* WHAT YOU WILL DO:
1. Decide whether each statement agrees with the forum thread on the M1008, answering yes or no and quoting the deciding words exactly: (a) the FAQ is meant for posting answers; (b) the GVWR on the M1008 described is 9600#; (c) a tag on the diff cover bolts showed that the axle was a posi.
2. Using the forum thread on the M1008, give a short answer to each of the following, marked with the same letters.
(a) Which springs are used in the front for the lift on the M1008?
(b) From which truck had the writer already removed and rebuilt a D60F?
(c) Which TC do the M1008 trucks with the positrac front ends still have?

* DOCUMENT PASSAGE:
• • • • • • •
Its more convenient to look up info in one thread with a bunch of posts ( all with relating material ) than it is to search through countless threads, with countless post. :idea:

By the way thanks for the info!

Because we have a search function and most all of these questions are answered in specific existing threads... This FAQ is for posting ANSWERS to Frequently Asked Questions. It's turning into a mess of information that is impossible to navigate. Thus producing nothing useful.
 
I just had a nice surprise from my favorite M1008. I thought only the M1028 and M1031 came with the limited slip diff in the D60 front axle, but when I started the latest mod on my M1008, which is a lift using 52" M1009 rear springs in the front, I found out different. While I am sure there are many of you out there who already know this, I just figured I would type away a little because of the nice-find endorphins currently pulsing through my veins. I had already removed and rebuilt a D60F from my one and only M1031, which is a donor-mobile, thinking I would be doing much better with all wheel drive on the 1008.
Lo and behold, when I went to drain the front axle on the M1008, I recognized the carrier as the same exact one in the M1031 axle. Wow! My net worth just shot up some $500. While I and my dogs were all very happy to find this, my wife still didn't see the forest through the trees. Anyway, I finally realized how to tell which M1008 trucks have this wonderful-to-look-at-and-delightful-to-hold gizmo in their front axle. While one can look at the GVWR, which is 9600# on this M1008, the helper spring on the top of the rear leafs is also a nice way to tell. The weird thing is, they still have an NP208 TC in the M1008 trucks with the positrac front ends, so as far as I can tell, the helper springs and increased GVWR are the only way to tell. Anyway, that's really all I have to say about that.

PS: Ok, one more thing: There was no tag on the diff cover bolts letting you know it was a posi either. Isn't that wild?
• • • • • • •
* DATA EXCERPTS:
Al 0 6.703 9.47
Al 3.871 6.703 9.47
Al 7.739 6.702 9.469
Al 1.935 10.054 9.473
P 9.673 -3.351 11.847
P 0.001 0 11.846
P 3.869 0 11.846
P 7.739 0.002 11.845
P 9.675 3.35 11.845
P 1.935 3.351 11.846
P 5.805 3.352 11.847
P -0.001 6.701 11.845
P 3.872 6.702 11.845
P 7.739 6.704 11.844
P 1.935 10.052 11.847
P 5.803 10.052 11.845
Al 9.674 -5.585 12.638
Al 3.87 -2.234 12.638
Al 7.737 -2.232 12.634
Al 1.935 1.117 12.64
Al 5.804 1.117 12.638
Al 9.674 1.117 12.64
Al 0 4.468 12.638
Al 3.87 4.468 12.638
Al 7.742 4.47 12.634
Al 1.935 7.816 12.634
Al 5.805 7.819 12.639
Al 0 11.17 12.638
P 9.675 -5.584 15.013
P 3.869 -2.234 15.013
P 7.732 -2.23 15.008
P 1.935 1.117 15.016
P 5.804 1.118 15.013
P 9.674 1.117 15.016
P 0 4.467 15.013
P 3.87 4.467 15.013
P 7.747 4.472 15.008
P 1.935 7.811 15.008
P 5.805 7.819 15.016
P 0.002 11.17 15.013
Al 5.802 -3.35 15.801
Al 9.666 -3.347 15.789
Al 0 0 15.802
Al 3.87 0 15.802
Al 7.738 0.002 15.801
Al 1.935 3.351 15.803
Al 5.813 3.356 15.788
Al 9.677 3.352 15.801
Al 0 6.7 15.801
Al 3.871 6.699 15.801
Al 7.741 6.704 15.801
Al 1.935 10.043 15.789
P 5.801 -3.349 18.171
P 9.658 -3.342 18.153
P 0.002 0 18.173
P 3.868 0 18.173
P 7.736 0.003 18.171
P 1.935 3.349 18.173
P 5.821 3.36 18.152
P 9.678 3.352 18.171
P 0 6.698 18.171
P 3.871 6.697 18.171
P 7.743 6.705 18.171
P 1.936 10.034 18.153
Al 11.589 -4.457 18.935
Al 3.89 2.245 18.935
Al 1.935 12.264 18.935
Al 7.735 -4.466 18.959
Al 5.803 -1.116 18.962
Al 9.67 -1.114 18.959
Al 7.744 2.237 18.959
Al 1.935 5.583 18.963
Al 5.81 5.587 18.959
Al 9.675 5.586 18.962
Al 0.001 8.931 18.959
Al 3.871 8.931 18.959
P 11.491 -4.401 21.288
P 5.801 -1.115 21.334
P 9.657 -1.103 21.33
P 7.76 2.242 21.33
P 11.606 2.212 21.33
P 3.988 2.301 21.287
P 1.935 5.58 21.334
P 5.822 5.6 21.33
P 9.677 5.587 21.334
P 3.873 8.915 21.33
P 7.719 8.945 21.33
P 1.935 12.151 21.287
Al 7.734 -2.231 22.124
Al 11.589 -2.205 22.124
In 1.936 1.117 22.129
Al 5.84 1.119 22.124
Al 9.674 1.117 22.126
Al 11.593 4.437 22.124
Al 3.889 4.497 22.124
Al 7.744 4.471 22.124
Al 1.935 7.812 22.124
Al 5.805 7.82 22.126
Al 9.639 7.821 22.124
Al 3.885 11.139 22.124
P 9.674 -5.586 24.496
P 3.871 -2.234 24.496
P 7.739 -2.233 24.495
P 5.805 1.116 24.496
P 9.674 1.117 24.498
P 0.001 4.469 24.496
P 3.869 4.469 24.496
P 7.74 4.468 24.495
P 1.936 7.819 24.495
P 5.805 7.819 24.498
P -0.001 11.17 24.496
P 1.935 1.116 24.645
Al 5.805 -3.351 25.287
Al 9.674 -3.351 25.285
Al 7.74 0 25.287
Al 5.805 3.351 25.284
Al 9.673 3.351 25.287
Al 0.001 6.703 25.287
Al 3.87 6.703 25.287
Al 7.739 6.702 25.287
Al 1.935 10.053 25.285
• • • • • • •
* RESULTS:
1.
(a) Yes: "This FAQ is for posting ANSWERS to Frequently Asked Questions."
(b) Yes: "the GVWR, which is 9600# on this M1008"
(c) No: "There was no tag on the diff cover bolts letting you know it was a posi either."

2.
(a) 52" M1009 rear springs
(b) The writer's one and only M1031
(c) An NP208